Gill spoke with his friend and former college roommate, Tom Lindberg, in an effort to team up, but Lindberg thought the concept would be easily replicable. “I remember saying it’s not unique, it’s not novel and somebody can knock you off tomorrow as long as they find one of those steam cleaning machines a la Stanley Steemer,” Lindberg said.
The two looked around for a solution, and found a color seal product in Florida, which immediately wowed the pair. The fated recoloring chemical was soon implemented, enough to convince Lindberg to hop on as co-founder. It gave Sir Grout a unique system and a product that worked—and started attracting franchisees.
Who you gonna call?
Today, Sir Grout is one of many home-related businesses growing steadily. Average home prices in June hit their highest point since 2007, according to Case-Shiller’s U.S. National Home Index.
Higher-end houses often come with high-end tile, countertops and wood flooring—something that many homeowners struggle to maintain. Sir Grout, a 38-unit chain based in Alpharetta, Georgia, is attempting to help consumers ditch the old standbys of bleach, ammonia and vinegar, for a more creative and efficient solution that prevents future discoloration.
The company’s technicians use a proprietary chemical that cleans, seals and actually recolors the grout in between tiles so homeowners can rejuvenate their existing floors without having to deal with the expense and hassle of replacing them. The company offers sand-less hardwood floor restoration, natural stone rehabbing and, through a new offshoot called Re-Style Your Tile, refurbishes bathrooms without costly demolition.
Dan Lundstedt worked for Lindberg previously, and took ownership of a Chicago franchise straight out of college. Lundstedt loved the concept, but found out that many potential consumers had no idea their tired tile floors (and the surrounding grout) could be cleaned, sealed or recolored.
“Everyone knows they need a painter to paint their walls, but for grout cleaning people will often call a handyman, they’ll call all sorts of different people, maybe the plumber,” Lundstedt said.
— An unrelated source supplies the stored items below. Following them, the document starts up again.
Si 2.701 -2.682 7.793
Si 2.774 2.97 7.846
S 1.043 -1.56 8.474
S 1.197 4.251 8.478
Ag -0.822 2.823 8.625
Ag 5.552 -0.173 8.765
Ag -1.106 -2.807 8.979
Se 3.527 -4.229 9.319
Se 3.652 1.622 9.476
Se -3.161 -1.147 9.558
Hg 1.594 0.231 10.361
Hg 1.514 -5.417 10.578
Hg 1.61 5.911 10.607
Se -0.419 1.786 11.094
Se 5.809 -1.428 11.221
Se -0.563 -4.003 11.256
Ag -1.993 -0.181 11.626
Ag 3.917 -3.365 11.765
Ag 3.909 2.49 11.924
S 2.067 -1.597 12.238
S 2.068 4.147 12.406
Si 0.26 -8.34 12.941
Si 0.334 -2.642 12.879
Si 0.315 3.017 12.884
Si 6.409 -0.226 13.054
S -1.367 4.263 13.295
S -1.342 -1.526 13.593
S 5.095 1.232 13.681
Ag 2.9 -0.012 13.981
Se 1.205 -4.007 14.533
Se 1.027 1.719 14.637
Hg -1.043 -4.773 15.387
Se 3.559 -1.09 16.377
Ag 1.515 -2.735 16.825
Ag 1.563 2.694 17.035
S 2.639 1.364 18.845

Ag in place of one S atom (Ag13Hg6S11Se12Si6, charge -1), relaxed in r2SCAN:
48
Lattice="4.0123 -8.5282 5.2015 4.0123 8.5282 5.2015 -4.9824 0 10.3039" pbc="T T T"
Ag 0.434 0.789 1.028
Ag 1.335 2.406 3.2
Ag 1.408 -3.039 3.704
Se -0.54 -1.283 4.251
Hg 3.938 0.263 5.144
Hg 3.8 5.871 5.19
Se 1.881 1.727 5.921
Se 2.034 -4.085 6.023
Ag 0.049 -0.152 6.582
S -2.114 1.179 7.044
S 4.482 4.084 7.051
S 4.309 -1.519 7.152
Si 2.64 -2.743 7.727
Si 2.764 2.998 7.673
S 0.975 -1.582 8.403
Ag -1.08 2.903 8.436
S 1.131 4.136 8.388
Ag 5.591 -0.212 8.904
Ag -1.135 -2.865 9.103
Se 3.516 -4.164 9.359
Se 3.636 1.69 9.35
Se -3.066 -1.073 9.673
Hg 1.393 -5.561 10.171
Hg 1.538 0.343 10.165
Hg 1.523 5.89 10.528
Se -0.416 1.958 11.052
Se -0.529 -4.124 11.324
Se 5.688 -1.4 11.285
Ag 3.726 -3.206 11.837
Ag 4.071 2.74 11.816
Ag -1.922 0.123 11.945
S 1.901 -1.413 12.07
S 2.046 4.16 12.456
Si 0.342 -2.622 12.855
Si 6.715 0.003 12.879
Si 0.209 -8.376 13.024
Si 0.333 3.01 12.973
S 4.973 1.132 13.539
S -1.432 -1.637 13.56
S -1.408 4.023 13.633
Ag 3.026 -0.38 14.08
Se 1.467 -3.604 14.529
Se 1.113 1.573 14.606
Hg -0.154 -5.103 16.178
Se 3.415 -1.244 16.584
Ag 1.501 2.523 17.114
Ag 1.424 -2.871 17.308
S 2.637 1.316 18.979

Ag in place of one S atom (Ag13Hg6S11Se12Si6, charge +2, atomic moments summing to 0.7 μB), relaxed in r2SCAN:
48
Lattice="4.0123 -8.5282 5.2015 4.0123 8.5282 5.2015 -4.9824 0 10.3039" pbc="T T T"
Ag 1.611 -3.053 3.652
Ag 1.786 3.031 4.121
Se -0.317 -1.202 4.159
Hg 3.951 -4.792 5.155
Hg 3.929 0.304 5.205
Hg 3.819 5.692 5.238
Ag 4.045 -7.752 5.834
Se 1.767 -4.035 6.158
Se 1.856 1.574 6.209
Ag -0.116 -0.381 6.657
S 4.371 -1.57 7.122
S -2.019 1.216 7.126
S 4.473 4.053 7.135
Si 2.704 -2.685 7.812
Si 2.783 2.956 7.824
S 1.048 -1.565 8.503
S 1.192 4.21 8.479
Ag -0.83 2.789 8.627
Ag -1.126 -2.82 8.941
Ag 5.604 -0.217 8.858
Se 3.511 -4.216 9.35
Se 3.654 1.611 9.469
Se -3.139 -1.166 9.558
Hg 1.45 -5.528 10.438
Hg 1.585 0.253 10.391
Hg 1.717 5.97 10.515
Se -0.469 1.766 11.136
Se -0.552 -4.036 11.227
Se 5.783 -1.352 11.282
Ag -2.188 -0.097 11.709
Ag 3.954 -3.324 11.776
Ag 3.921 2.498 11.927
S 2.039 -1.616 12.23
S 2.039 4.136 12.373
Si 0.261 -8.382 12.939
Si 0.308 -2.669 12.861
Si 6.695 0.049 12.923
Si 0.306 3.014 12.91
S -1.374 4.238 13.379
S -1.371 -1.56 13.566
S 5.072 1.192 13.671
Ag 2.948 -0.13 14.004
Se 1.187 -4.019 14.53
Se 1.035 1.648 14.613
Se 3.564 -1.169 16.405
Ag 1.505 -2.791 16.866
Ag 1.558 2.667 17.01
S 2.635 1.315 18.817

Ag in place of one Se atom (Ag13Hg6S12Se11Si6, charge +1), relaxed in r2SCAN:
48
Lattice="4.0123 -8.5282 5.2015 4.0123 8.5282 5.2015 -4.9824 0 10.3039" pbc="T T T"
S 0.409 1.407 1.938
Ag 1.621 -2.991 3.582
Ag 1.664 2.525 3.713
Se -0.386 -1.207 4.198
Hg 4.023 0.27 5.229
Se 1.926 -3.987 6.072
Se 1.914 1.642 6.127
Ag -0.023 -0.278 6.641
S 4.464 -1.602 7.121
S -1.996 1.238 7.1
S 4.485 4.117 7.077
Si 2.795 -8.347 7.769
Si 2.776 -2.72 7.809
Si 2.808 3.019 7.767
S 1.121 -1.532 8.438
S 1.118 4.116 8.448
Ag -0.987 -2.876 8.745
Ag 5.558 -0.084 8.725
Ag -0.941 2.691 8.819
Se -2.912 -1.14 9.449
Se 3.641 1.691 9.445
Ag 3.715 -4.069 9.635
Hg 1.517 0.368 10.274
Hg 1.422 -5.557 10.405
Hg 1.544 6 10.392
Se -0.517 -3.959 11.178
Se 5.994 -1.082 11.206
Se -0.55 1.672 11.247
Ag -2.542 -0.049 11.885
Ag 4.03 2.716 11.883
Ag 4.156 -2.71 12.182
S 1.999 -1.551 12.158
S 1.966 4.134 12.273
Si 0.282 -8.36 12.946
Si 0.334 -2.667 12.894
Si 0.289 3.003 12.927
S -1.343 -1.533 13.538
S 5.099 1.275 13.627
S -1.411 4.121 13.595
Ag 3.052 -0.199 13.971
Se 1.152 -4.003 14.571
Se 1.114 1.633 14.589
Hg -0.992 -5.293 15.419
Hg -0.94 5.944 15.516
Se 3.465 -1.159 16.452
Ag 1.546 -3.006 17.025
Ag 1.606 2.722 16.954
S 2.634 1.339 18.771

Ag in place of one Se atom (Ag13Hg6S12Se11Si6, charge +3), loosely relaxed in r2SCAN:
48
Lattice="4.0123 -8.5282 5.2015 4.0123 8.5282 5.2015 -4.9824 0 10.3039" pbc="T T T"
S 0.354 1.495 2.06
Ag 1.652 -3.035 3.454
Ag 1.731 2.562 3.792
Se -0.413 -1.294 4.184
Hg 3.998 6.011 5.398
Se 1.748 -4.139 5.945
Se 1.872 1.522 6.184
Ag 0.043 -0.562 6.637
S 4.417 4.058 7.049
S 4.471 -2.016 7.133
Si 2.444 -2.483 7.242
S -1.973 1.03 7.19
Si -3.767 0.023 7.834
Si 2.735 2.98 7.782
Si 2.759 -8.272 7.927
Ag 5.45 0.083 8.126
S 1.038 4.079 8.414
Ag -1.12 -2.829 8.641
S 1.143 -1.662 8.59
Ag -0.909 2.553 8.85
Ag 5.122 -2.682 9.439
Se 3.646 1.598 9.401
Se -2.947 -1.161 9.609
Hg 1.44 5.99 10.347
Hg 1.603 0.471 10.594
Hg 0.931 -5.845 10.907
Se -0.616 -3.895 11.142
Se 6.008 -0.781 11.144
Se -0.602 1.64 11.314
Ag 3.871 2.471 11.915
Ag -2.617 -0.007 12.07
Ag 4.407 -2.513 12.233
S 2.021 -1.656 12.164
S 1.946 4.117 12.195
Si 0.291 -2.684 12.907
Si 0.281 3.029 12.931
S -1.385 4.169 13.636
S -1.33 -1.522 13.658
S 5.074 1.363 13.775
Ag 3.072 -0.202 13.889
Se 1.097 -4.176 14.463
Se 1.211 1.671 14.563
Hg -0.975 0.564 15.367
Hg -1.003 -5.364 15.456
Se 3.414 -1.153 16.445
Ag 1.843 -3.283 16.751
Ag 1.588 2.68 16.99
S 2.623 1.271 18.79

Ag in place of one Se atom (Ag13Hg6S12Se11Si6, charge -1), loosely relaxed in r2SCAN:
48
Lattice="4.0123 -8.5282 5.2015 4.0123 8.5282 5.2015 -4.9824 0 10.3039" pbc="T T T"
S 0.291 1.311 1.808
Ag 1.807 2.325 3.43
Ag 1.528 -2.998 3.517
Se -0.396 -1.184 4.17
Hg 3.83 -5.33 5.03
Hg 3.867 0.415 5.173
Hg 3.901 5.884 5.31
Se 1.834 -3.946 5.978
Se 1.759 1.787 6.07
Ag -0.022 -0.276 6.623
S 4.441 -1.408 6.921
S 4.442 4.017 7.073
S -2.028 1.08 7.323
Si 2.936 -2.741 7.681
Si 2.655 -8.367 7.771
Si 2.731 2.993 7.802
S 1.17 -1.625 8.34
S 1.154 4.182 8.546
Ag 5.486 -0.251 8.841
Ag -0.916 -2.966 8.887
Ag -1.005 2.845 8.865
Ag 3.873 -4.244 9.292
Se 3.574 1.623 9.443
Se -3.024 -1.351 9.522
Hg 1.508 0.133 10.249
Hg 1.621 5.997 10.486
Hg 2.106 -5.12 11.114
Se -0.488 1.655 11.209
Se -0.523 -4.031 11.275
Se 5.828 -1.223 11.291
Ag -2.546 -0.004 11.81
Ag 3.922 -3.101 11.91
Ag 4.068 2.613 11.897
S 1.931 -1.517 12.322
S 2.014 4.116 12.314
Si 0.195 -2.632 12.904
Si 0.303 3.006 12.907
Si 0.25 -8.488 13.036
S -1.433 4.103 13.518
S -1.462 -1.472 13.551
S 5.144 1.352 13.742
Ag 3.073 -0.026 13.971
Se 1.009 -3.963 14.629
Se 1.059 1.678 14.61
Se 3.491 -1.178 16.44
Ag 1.504 -2.884 17.045
Ag 1.624 2.687 17.016
S 2.565 1.199 18.805

Ag in place of one Se atom (Ag13Hg6S12Se11Si6, charge -3), loosely relaxed in r2SCAN:
48
Lattice="4.0123 -8.5282 5.2015 4.0123 8.5282 5.2015 -4.9824 0 10.3039" pbc="T T T"
S 0.464 1.616 2.054
Ag 1.503 -2.79 3.255
Ag 1.997 2.445 3.885
Se -0.283 -0.949 4.245
Hg 2.315 5.121 5.242
Se 1.913 -3.856 5.726
Se 1.932 1.508 6.311
Ag -0.22 -0.317 6.847
S 4.478 -1.419 6.967
S 4.354 4.126 6.973
S -2.12 1.189 7.352
Si 2.887 -2.797 7.561
Si 2.745 -8.053 7.888
Si -3.768 0.023 7.891
Si 2.851 2.95 7.881
S 1.15 -1.71 8.34
S 1.25 4.149 8.62
S 1.194 -6.878 8.723
Ag -1.221 -2.625 8.891
Ag -0.991 2.896 8.861
Ag 5.635 -0.476 8.983
Ag 3.994 -4.055 9.225
Se 3.769 1.61 9.507
Se -3.428 -1.406 9.586
Hg 1.764 0.002 10.189
Hg 1.763 6.084 10.451
Hg 2.063 -5.128 10.732
Se -0.278 1.485 11.054
Se -0.513 -3.919 11.181
Se 5.79 -0.865 11.589
Ag -2.584 0.014 11.621
Ag 4.266 2.739 11.895
Ag 3.824 -3.459 11.974
S 2.157 4.145 12.245
S 2.06 -1.591 12.328
Si 0.464 2.926 12.691
Si 0.247 -2.623 12.857
S -1.233 4.001 13.219
S -1.358 -1.362 13.457
Ag 3.228 0.041 13.915
Se 1.24 1.768 14.525
Se 1.003 -3.948 14.602
Hg -1.073 -5.461 15.334
Hg -0.8 0.4 15.475
Se 3.573 -1.145 16.388
Ag 1.576 -2.824 17.036
Ag 1.58 2.876 17.038
S 2.516 1.226 18.714

Ag in place of one Se atom (Ag13Hg6S12Se11Si6, charge +2, atomic moments summing to 0.6 μB), loosely relaxed in r2SCAN:
48
Lattice="4.0123 -8.5282 5.2015 4.0123 8.5282 5.2015 -4.9824 0 10.3039" pbc="T T T"
S 0.403 1.547 2.105
Ag 1.686 -3.128 3.541
Ag 1.664 2.767 3.824
Se -0.402 -1.266 4.154
Hg 4.008 -5.313 5.228
Hg 3.671 5.969 5.251
Se 1.735 -4.138 5.999
Se 1.89 1.584 6.147
Ag 0.198 -0.576 6.585
S 4.324 -1.763 7.049
Si 2.302 -2.274 7.103
S 4.384 4.125 7.05
S -1.904 0.949 7.234
Si 2.753 2.993 7.788
Si 2.761 -8.184 7.934
Si -3.733 -0.026 7.858
Ag 5.576 0.054 8.28
S 1.035 4.076 8.401
S 1.041 -1.72 8.645
Ag -1.228 -2.901 8.718
Ag -0.955 2.596 8.864
Ag 5.054 -2.896 9.253
Se 3.657 1.589 9.385
Se -3.072 -1.258 9.651
Hg 1.452 5.965 10.293
Hg 1.661 0.303 10.512
Hg 1.008 -5.859 10.999
Se -0.582 -3.939 11.199
Se 5.928 -0.637 11.228
Se -0.508 1.551 11.254
Ag 3.903 2.398 11.904
Ag 4.484 -2.623 12.033
Ag -2.616 0.012 12.004
S 2.077 -1.692 12.224
S 2.018 4.076 12.151
Si 0.309 -2.677 12.927
Si 0.369 2.946 12.855
S -1.272 4.094 13.546
S -1.345 -1.522 13.61
Ag 3.145 -0.189 13.927
S 5.104 1.462 13.854
Se 1.115 -4.109 14.549
Se 1.248 1.649 14.57
Hg -0.972 0.556 15.331
Se 3.441 -1.207 16.473
Ag 1.629 -3.161 16.93
Ag 1.506 2.699 17.025
S 2.717 1.313 18.775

After a great deal of advertising dollars spent to reach Chicago citizens, along with numerous phone calls to Gill and Lindberg, Lundstedt was able to get his business off the ground. His Chicago business is now the system’s No. 1 franchise with $1.2 million in revenue last year. Startup costs are $100,000.
Sir Grout’s breadth of services attracted Brian Fultz, a former 1-800-Got-Junk franchisee who now owns 10 units throughout Texas, Maryland, Florida and Colorado.“What really appealed to me about Sir Grout, is that there were multiple revenue streams available,” Fultz said.
Sir Grout hopes to add a minimum of five franchisees in 2017, and Gill and Lindberg are now looking to develop a spinoff company called Restyle Your Tile. The new venture, which is currently part of Sir Grout, uses thin veneers to install high-end materials, like marble, over aged, discolored tile.
Gill says those who join the Sir Grout franchise system prior to 2017 will be a part of the spinoff with a Restyle Your Tile franchise without having to pay for it.
For all its talk about saving businesses and homeowners money through rehabbing hard surfaces, Sir Grout’s services are generally more expensive than other cleaning providers, and in some cases the difference is stark.
Gill counters that difference pales in comparison to actually replacing surfaces with new materials, as he adds that Sir Grout’s services are about 25 percent the cost of replacement.
As for economists’ alarms that we may be at the top of the current housing cycle, Gill and Lindberg believe their model will stand the test of time.